A joking answer would be "the users are adversaries". For most software this isn't literally true; the users don't want to break the software. But users are optimizing for things, and optimization in general tends to find corner cases. (In linear programming, for instance, almost all objectives will be maximized at a literal corner of the set allowed by the constraints.) This is sort of like "being optimized against", but it emphasizes that the optimizer need not be "adversarial" in the intuitive sense of the word in order to have that effect.
Users do a lot of different things, and "corner cases" tend to come up a lot more often than a naive analysis might think. If a user is weird in one way, they're more likely to be weird in another way too. This is sort of like "the space contains a high proportion of bad things", but with more emphasis on the points in the space being weighted in ways which weight Weirdness more than a naive analysis would suggest.
Software engineers often want to provide simple, predictable APIs. Error cases (especially unexpected error cases) make APIs more complex.
In software, we tend to have a whole tech stack. Even if each component of the stack fails only rarely, overall failure can still be extremely common if there's enough pieces any one of which can break the whole thing. (I worked at a mortgage startup where this was a big problem - we used a dozen external APIs which were each fine 95+% of the time, but that still meant our app was down very frequently overall.) So, we need each individual component to be very highly reliable.

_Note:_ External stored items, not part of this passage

Relaxed structures: AlAs0.4375P0.5625/GaAs0.5625P0.4375 on GaAs0.9375Sb0.0625(001)

Each layer is strained to the substrate's lattice, and an alloy is one quasirandom cell.

Bulk AlAs0.4375P0.5625, strained in its (001) plane (16 Al, 7 As and 9 P atoms), relaxed in r2SCAN+rVV10:
32
Lattice="8.0327 0 0 0 8.0327 0 0 0 10.8315" pbc="T T T"
Al 4.026 4.065 0.715
Al 4.065 7.984 0.68
Al 7.983 8.03 0.725
Al 8.025 4.02 0.759
P 2.023 4.032 2.055
P 6.01 4.03 2.055
As 2.022 8.019 2.056
P 6.009 8.018 2.059
Al 5.977 2.011 3.343
Al 2.058 2.051 3.396
Al 2.011 5.984 3.44
Al 6.021 6.021 3.386
P 4.039 2.015 4.729
As 8.013 2.015 4.727
P 4.037 6.017 4.726
P 8.011 6.017 4.723
Al 4.068 4.019 6.045
Al 4.061 8.03 6.035
Al 7.981 4.065 6.089
Al 7.987 7.983 6.079
As 2.022 4.031 7.419
P 6.01 4.031 7.425
As 2.022 8.017 7.418
P 6.009 8.018 7.423
Al 6.021 2.014 8.72
Al 2.01 2.008 8.8
Al 2.057 6.025 8.845
Al 5.977 6.018 8.765
As 4.039 2.016 10.17
As 8.009 2.017 10.167
P 4.04 6.017 10.167
As 8.011 6.017 10.164

A superlattice of the two layers (24 Al, 24 As, 24 Ga and 24 P atoms), relaxed in r2SCAN:
96
Lattice="8.0327 0 0 0 8.0327 0 0 0 32.5783" pbc="T T T"
Al 4.026 4.065 0.706
Al 4.055 7.984 0.684
Al 7.992 8.03 0.729
Al 8.025 4.02 0.75
P 2.023 4.032 2.046
P 6.01 4.03 2.046
As 2.022 8.019 2.065
P 6.009 8.019 2.052
Al 5.978 2.012 3.338
Al 2.058 2.053 3.395
Al 2.011 5.982 3.437
Al 6.021 6.02 3.381
P 4.04 2.017 4.724
As 8.012 2.016 4.723
P 4.038 6.016 4.722
P 8.01 6.016 4.72
Al 4.068 4.02 6.041
Al 4.061 8.029 6.03
Al 7.98 4.065 6.085
Al 7.987 7.983 6.073
As 2.022 4.031 7.415
P 6.009 4.031 7.42
As 2.022 8.018 7.413
P 6.009 8.018 7.417
Al 6.021 2.014 8.716
Al 2.01 2.008 8.795
Al 2.058 6.025 8.84
Al 5.977 6.018 8.759
As 4.04 2.017 10.164
As 8.008 2.017 10.161
P 4.041 6.016 10.162
As 8.01 6.016 10.158
Al 4.027 4.064 11.542
Al 4.068 7.985 11.504
Al 7.98 8.03 11.548
Al 8.023 4.02 11.585
P 2.023 4.032 12.88
P 6.011 4.031 12.884
As 2.022 8.02 12.866
P 6.009 8.018 12.888
Al 2.059 2.043 14.207
Al 5.977 2.012 14.172
Al 2.011 5.993 14.25
Al 6.021 6.021 14.216
P 4.029 2.009 15.54
As 8.023 2.008 15.539
P 4.027 6.024 15.538
P 8.021 6.024 15.537
Ga 4.026 4.018 16.841
Ga 8.025 4.069 16.887
Ga 4.057 8.03 16.868
Ga 7.991 7.981 16.91
P 6.01 8.017 18.242
As 2.024 4.031 18.266
As 6.01 4.029 18.264
As 2.021 8.018 18.263
Ga 2.01 2.005 19.647
Ga 6.021 1.958 19.583
Ga 5.974 6.072 19.627
Ga 2.063 6.028 19.692
As 4.04 2 21.018
As 8.008 1.999 21.017
P 4.043 6.034 21.016
As 8.011 6.033 21.014
Ga 7.975 4.019 22.412
Ga 4.073 4.069 22.368
Ga 4.066 7.981 22.38
Ga 7.982 8.03 22.426
As 2.022 4.03 23.745
As 2.022 8.019 23.747
P 6.009 4.031 23.752
P 6.009 8.019 23.754
Ga 5.974 2.009 25.045
Ga 2.062 2.001 25.122
Ga 6.021 6.024 25.089
Ga 2.01 6.032 25.166
P 4.04 2.001 26.437
As 8.013 2.001 26.437
P 4.037 6.031 26.436
P 8.011 6.033 26.435
Ga 4.027 4.019 27.728
Ga 8.023 4.07 27.772
Ga 4.07 8.029 27.763
Ga 7.978 7.98 27.808
As 2.023 4.032 29.145
As 6.01 4.03 29.149
As 2.022 8.018 29.14
P 6.009 8.016 29.158
Ga 2.01 2.005 30.526
Ga 6.022 1.967 30.486
Ga 5.973 6.062 30.533
Ga 2.061 6.029 30.573
As 4.029 2.007 31.917
As 8.019 2.008 31.915
P 4.031 6.026 31.917
As 8.02 6.025 31.914

Relaxed crystal structures

SrPbTe2 (R-3m), relaxed in r2SCAN+rVV10:
{"group": "R-3m", "cell": {"a": 4.656, "c": 22.913}, "sites": [["Sr", "3a", 0, 0, 0], ["Pb", "3b", 0, 0, 0.5], ["Te", "6c", 0, 0, 0.2483]]}

SrPbTe2 (I41/amd), relaxed in r2SCAN+rVV10:
{"group": "I4_1/amd", "origin": 1, "cell": {"a": 6.58, "c": 13.208}, "sites": [["Sr", "4a", 0, 0, 0], ["Pb", "4b", 0, 0, 0.5], ["Te", "8e", 0, 0, 0.2524]]}

BaPbTe2 (I41/amd), relaxed in r2SCAN+rVV10:
{"group": "I4_1/amd", "origin": 1, "cell": {"a": 6.777, "c": 13.532}, "sites": [["Ba", "4a", 0, 0, 0], ["Pb", "4b", 0, 0, 0.5], ["Te", "8e", 0, 0, 0.2581]]}

BaPbTe2 (P41212), relaxed in r2SCAN+rVV10:
{"group": "P4_12_12", "cell": {"a": 6.833, "c": 13.527}, "sites": [["Ba", "4a", 0.2479, 0.2479, 0], ["Pb", "4a", 0.7683, 0.7683, 0], ["Te", "8b", 0.2284, 0.7482, 0.9921]]}

SrPbTe2 (P4/mmm), relaxed in r2SCAN+rVV10:
{"group": "P4/mmm", "cell": {"a": 4.653, "c": 6.588}, "sites": [["Sr", "1a", 0, 0, 0], ["Pb", "1d", 0.5, 0.5, 0.5], ["Te", "1b", 0, 0, 0.5], ["Te", "1c", 0.5, 0.5, 0]]}

SrPbTe2 (P-3m1), relaxed in r2SCAN+rVV10:
{"group": "P-3m1", "cell": {"a": 4.656, "c": 22.806}, "sites": [["Sr", "1a", 0, 0, 0], ["Sr", "2d", "1/3", "2/3", 0.8294], ["Pb", "2d", "1/3", "2/3", 0.338], ["Pb", "1b", 0, 0, 0.5], ["Te", "2d", "1/3", "2/3", 0.0853], ["Te", "2c", 0, 0, 0.256], ["Te", "2d", "1/3", "2/3", 0.581]]}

And one more, generated by thinking about some of my own use-cases:

Unknown unknowns. Worst-case reasoning forces people to consider all the possible failure modes, and rule out any unknown unknowns.

These all carry over to alignment pretty straightforwardly.

Just want to draw out and highlight something mentioned in passing in the "You want to solve a problem in as much generality as possible..." section. Not only would it be great if you could solve a problem in the worst case, the worst case assumption is also often radically easier to think about than trying to think about realistic cases. In some sense the worst case assumption is the second-simplest assumption you could possibly make about the empirical situation (the simplest being the best case assumption -- "this problem never comes up"). My understanding is that proving theorems about average case phenomena is a huge pain and often comes much after proofs about the worst case bounds.

[-]jsteinhardt4y80

I think this probably depends on the field. In machine learning, solving problems under worst-case assumptions is usually impossible because of the no free lunch theorem. You might assume that a particular facet of the environment is worst-case, which is a totally fine thing to do, but I don't think it's correct to call it the "second-simplest solution", since there are many choices of what facet of the environment is worst-case.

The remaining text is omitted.